[TASK TO COMPLETE]:
Every line in the data below from the one containing "modulus 94 GPa" down to the one containing "modulus 59 GPa", both included, must be retyped exactly; no other line is to appear.
### DATA
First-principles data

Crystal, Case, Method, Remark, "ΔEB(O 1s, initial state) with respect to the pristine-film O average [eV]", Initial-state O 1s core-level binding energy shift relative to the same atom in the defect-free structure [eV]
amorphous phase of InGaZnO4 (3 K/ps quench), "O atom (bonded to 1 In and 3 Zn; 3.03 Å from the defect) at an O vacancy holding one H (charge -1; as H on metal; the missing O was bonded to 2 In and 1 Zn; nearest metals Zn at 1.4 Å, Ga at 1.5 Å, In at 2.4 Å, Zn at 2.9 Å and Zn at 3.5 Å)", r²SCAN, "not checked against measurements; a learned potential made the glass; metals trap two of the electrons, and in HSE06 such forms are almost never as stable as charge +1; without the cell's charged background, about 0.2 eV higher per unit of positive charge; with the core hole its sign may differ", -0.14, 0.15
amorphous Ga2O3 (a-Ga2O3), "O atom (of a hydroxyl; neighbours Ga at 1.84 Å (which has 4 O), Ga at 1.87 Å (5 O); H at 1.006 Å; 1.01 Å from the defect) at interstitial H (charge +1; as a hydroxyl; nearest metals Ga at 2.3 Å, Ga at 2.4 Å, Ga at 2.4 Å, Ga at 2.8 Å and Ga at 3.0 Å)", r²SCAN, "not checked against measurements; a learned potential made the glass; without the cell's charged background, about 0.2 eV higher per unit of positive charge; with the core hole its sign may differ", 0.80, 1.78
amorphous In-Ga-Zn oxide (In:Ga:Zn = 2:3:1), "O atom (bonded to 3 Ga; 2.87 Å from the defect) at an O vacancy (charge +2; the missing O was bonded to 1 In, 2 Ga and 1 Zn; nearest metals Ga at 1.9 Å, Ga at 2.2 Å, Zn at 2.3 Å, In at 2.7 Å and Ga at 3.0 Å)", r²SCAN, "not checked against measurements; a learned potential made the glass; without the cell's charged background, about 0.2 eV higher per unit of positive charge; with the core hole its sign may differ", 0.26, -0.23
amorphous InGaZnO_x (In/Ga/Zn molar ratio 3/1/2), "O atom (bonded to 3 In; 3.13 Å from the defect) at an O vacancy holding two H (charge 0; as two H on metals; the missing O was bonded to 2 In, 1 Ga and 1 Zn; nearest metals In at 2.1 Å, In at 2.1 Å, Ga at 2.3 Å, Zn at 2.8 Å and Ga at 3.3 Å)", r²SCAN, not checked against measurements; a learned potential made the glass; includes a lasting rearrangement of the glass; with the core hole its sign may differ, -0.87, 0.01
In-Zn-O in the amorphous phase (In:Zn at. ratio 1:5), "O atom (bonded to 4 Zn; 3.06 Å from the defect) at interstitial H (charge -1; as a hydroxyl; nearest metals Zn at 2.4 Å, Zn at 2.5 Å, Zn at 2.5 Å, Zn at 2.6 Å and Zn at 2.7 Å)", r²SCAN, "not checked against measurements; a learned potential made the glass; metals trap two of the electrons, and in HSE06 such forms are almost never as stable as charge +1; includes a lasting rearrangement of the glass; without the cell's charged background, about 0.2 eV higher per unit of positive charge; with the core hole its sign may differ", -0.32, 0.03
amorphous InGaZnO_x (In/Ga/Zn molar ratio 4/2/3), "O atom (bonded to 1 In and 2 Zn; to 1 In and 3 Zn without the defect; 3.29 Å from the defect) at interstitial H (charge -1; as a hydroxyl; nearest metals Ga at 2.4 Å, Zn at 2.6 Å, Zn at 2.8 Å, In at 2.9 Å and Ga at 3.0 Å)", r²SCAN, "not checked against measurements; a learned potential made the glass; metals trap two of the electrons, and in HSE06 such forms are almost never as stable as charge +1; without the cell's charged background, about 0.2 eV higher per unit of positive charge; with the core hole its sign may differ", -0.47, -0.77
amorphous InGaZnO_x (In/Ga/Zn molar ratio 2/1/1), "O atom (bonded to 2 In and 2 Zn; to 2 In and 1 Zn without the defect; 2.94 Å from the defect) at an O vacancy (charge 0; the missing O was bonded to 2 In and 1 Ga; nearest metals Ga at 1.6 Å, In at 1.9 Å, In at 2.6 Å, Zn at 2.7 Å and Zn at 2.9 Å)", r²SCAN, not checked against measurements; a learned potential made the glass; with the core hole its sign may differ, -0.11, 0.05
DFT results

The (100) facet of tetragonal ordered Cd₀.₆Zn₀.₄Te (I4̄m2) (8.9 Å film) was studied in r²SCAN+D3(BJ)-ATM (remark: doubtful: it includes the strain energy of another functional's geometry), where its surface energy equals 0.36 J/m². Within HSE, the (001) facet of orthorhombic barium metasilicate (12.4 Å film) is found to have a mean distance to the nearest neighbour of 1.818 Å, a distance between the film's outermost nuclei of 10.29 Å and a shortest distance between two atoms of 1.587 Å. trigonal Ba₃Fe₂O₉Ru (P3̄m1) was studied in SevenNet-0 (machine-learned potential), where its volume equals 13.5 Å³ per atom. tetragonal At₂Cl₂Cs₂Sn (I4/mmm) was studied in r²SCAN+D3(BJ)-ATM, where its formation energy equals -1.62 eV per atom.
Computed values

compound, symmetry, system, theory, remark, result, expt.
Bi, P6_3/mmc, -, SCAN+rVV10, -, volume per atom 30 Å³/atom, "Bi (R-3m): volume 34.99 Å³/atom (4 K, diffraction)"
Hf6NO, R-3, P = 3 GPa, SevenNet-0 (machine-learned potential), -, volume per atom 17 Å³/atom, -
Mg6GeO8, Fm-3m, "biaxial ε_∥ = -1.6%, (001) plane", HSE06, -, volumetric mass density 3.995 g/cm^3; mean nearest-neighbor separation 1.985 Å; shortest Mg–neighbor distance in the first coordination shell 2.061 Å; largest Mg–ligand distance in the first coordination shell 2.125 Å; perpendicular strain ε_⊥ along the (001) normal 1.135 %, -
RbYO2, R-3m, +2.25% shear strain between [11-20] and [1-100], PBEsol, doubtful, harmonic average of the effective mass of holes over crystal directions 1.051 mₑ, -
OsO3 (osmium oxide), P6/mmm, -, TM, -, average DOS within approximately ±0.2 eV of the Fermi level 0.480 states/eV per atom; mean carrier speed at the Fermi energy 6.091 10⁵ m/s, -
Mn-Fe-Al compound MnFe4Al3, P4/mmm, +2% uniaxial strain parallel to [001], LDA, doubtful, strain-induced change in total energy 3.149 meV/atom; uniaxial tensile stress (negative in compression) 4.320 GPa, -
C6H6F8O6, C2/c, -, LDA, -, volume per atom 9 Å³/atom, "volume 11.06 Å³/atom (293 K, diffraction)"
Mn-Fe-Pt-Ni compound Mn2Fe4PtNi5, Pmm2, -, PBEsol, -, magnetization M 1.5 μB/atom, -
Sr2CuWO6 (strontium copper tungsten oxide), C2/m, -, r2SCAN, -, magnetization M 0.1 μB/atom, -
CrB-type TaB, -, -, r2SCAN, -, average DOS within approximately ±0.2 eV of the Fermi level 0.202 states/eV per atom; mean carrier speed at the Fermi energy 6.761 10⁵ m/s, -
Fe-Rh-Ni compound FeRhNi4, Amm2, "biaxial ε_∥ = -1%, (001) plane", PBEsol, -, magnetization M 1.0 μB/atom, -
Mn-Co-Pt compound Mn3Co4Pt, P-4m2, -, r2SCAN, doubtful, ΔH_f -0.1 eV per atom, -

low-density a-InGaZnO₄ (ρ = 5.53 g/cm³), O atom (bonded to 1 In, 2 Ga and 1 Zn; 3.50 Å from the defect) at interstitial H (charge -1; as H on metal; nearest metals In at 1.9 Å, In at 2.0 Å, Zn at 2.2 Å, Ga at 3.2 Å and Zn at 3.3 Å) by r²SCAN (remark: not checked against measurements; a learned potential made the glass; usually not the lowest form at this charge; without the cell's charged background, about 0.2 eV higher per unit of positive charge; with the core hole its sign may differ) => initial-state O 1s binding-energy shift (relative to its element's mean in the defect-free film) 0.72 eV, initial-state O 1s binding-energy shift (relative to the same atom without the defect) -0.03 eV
######
### DATA
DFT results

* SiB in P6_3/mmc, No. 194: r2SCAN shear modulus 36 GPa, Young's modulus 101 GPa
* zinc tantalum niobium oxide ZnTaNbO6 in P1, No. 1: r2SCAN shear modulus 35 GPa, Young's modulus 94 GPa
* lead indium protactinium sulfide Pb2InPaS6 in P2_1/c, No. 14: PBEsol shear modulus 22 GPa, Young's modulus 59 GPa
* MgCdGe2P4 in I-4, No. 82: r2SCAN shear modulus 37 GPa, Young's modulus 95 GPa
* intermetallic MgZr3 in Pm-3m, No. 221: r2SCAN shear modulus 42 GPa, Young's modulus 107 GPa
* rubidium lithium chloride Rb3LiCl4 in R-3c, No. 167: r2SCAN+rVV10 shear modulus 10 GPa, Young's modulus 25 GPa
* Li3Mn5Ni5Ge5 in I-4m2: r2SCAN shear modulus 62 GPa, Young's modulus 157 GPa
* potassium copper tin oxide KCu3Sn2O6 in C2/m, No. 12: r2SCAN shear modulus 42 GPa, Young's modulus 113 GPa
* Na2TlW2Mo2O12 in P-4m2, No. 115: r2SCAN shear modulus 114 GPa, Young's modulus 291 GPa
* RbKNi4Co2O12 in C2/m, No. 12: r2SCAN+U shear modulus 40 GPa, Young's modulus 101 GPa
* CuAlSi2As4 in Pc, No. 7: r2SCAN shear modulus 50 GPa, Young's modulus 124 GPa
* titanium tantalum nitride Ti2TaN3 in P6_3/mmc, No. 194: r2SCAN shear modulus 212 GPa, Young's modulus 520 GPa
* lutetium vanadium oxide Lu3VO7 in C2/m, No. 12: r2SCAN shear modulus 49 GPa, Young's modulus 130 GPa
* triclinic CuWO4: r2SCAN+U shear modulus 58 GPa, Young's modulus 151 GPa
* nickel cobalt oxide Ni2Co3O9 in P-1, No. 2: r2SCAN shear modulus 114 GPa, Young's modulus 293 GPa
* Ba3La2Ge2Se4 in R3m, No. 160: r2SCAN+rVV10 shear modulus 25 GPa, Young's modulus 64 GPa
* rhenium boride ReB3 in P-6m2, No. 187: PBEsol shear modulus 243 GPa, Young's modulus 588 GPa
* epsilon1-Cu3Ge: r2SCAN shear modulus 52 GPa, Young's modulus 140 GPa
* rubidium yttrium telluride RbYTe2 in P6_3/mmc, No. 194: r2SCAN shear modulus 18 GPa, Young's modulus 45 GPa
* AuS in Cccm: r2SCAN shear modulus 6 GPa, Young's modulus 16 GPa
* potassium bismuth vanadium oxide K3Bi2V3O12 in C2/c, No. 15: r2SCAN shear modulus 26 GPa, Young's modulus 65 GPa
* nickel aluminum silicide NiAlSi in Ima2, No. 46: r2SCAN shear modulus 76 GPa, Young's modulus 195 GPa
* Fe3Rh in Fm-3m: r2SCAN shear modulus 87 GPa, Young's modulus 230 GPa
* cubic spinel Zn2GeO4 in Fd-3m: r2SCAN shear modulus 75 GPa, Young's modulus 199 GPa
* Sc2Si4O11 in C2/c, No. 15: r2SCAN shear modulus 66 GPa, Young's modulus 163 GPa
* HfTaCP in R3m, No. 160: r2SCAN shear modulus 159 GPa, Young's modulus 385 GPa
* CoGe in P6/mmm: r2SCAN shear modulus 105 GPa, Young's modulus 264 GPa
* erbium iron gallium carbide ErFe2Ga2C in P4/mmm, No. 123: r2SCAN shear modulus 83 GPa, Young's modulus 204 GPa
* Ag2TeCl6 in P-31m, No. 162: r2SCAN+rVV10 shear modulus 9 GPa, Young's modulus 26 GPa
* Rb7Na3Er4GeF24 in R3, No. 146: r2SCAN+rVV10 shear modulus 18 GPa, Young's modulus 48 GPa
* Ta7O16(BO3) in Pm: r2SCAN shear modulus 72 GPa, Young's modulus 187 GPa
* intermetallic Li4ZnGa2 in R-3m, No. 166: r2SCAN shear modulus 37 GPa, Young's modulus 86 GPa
######
### DATA
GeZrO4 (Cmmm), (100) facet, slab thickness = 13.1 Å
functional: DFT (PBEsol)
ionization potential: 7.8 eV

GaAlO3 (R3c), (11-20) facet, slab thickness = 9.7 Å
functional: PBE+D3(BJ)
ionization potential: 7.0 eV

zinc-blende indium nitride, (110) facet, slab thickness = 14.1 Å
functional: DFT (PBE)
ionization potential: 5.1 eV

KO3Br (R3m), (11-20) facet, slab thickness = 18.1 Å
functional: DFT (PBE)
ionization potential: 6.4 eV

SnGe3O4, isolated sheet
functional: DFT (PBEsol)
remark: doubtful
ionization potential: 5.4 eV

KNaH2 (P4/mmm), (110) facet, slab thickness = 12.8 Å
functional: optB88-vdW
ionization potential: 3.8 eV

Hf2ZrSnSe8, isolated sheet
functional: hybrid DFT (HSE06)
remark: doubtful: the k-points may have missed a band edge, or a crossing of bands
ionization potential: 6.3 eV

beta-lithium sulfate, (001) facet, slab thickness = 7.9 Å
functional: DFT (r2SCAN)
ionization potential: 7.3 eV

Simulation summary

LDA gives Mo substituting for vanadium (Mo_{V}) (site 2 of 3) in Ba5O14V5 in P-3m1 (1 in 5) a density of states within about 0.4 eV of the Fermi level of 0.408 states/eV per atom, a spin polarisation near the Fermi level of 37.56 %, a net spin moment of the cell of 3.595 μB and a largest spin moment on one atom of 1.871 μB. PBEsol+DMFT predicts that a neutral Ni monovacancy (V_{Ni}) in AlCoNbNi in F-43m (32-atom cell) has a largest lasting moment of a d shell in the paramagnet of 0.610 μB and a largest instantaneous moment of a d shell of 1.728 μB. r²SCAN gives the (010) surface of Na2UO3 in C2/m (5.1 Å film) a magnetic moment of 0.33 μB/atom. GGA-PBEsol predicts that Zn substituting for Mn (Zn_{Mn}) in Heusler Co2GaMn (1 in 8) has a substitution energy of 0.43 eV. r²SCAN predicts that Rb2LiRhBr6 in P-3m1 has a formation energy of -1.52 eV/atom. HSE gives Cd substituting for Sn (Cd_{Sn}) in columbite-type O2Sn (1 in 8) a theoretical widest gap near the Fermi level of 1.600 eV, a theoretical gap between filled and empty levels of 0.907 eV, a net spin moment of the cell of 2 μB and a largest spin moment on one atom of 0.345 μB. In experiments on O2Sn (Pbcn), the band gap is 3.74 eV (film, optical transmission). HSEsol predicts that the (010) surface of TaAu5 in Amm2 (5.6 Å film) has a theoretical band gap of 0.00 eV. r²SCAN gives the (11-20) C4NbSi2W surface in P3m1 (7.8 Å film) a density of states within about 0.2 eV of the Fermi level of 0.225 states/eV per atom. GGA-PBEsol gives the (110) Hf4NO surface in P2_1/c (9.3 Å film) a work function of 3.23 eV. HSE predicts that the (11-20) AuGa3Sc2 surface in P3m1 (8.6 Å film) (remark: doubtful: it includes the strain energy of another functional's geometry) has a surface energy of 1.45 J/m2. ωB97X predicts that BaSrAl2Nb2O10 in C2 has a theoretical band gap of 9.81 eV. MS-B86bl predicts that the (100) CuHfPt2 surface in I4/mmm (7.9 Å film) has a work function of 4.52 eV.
######
[WRITTEN REPLY]:
* zinc tantalum niobium oxide ZnTaNbO6 in P1, No. 1: r2SCAN shear modulus 35 GPa, Young's modulus 94 GPa
* lead indium protactinium sulfide Pb2InPaS6 in P2_1/c, No. 14: PBEsol shear modulus 22 GPa, Young's modulus 59 GPa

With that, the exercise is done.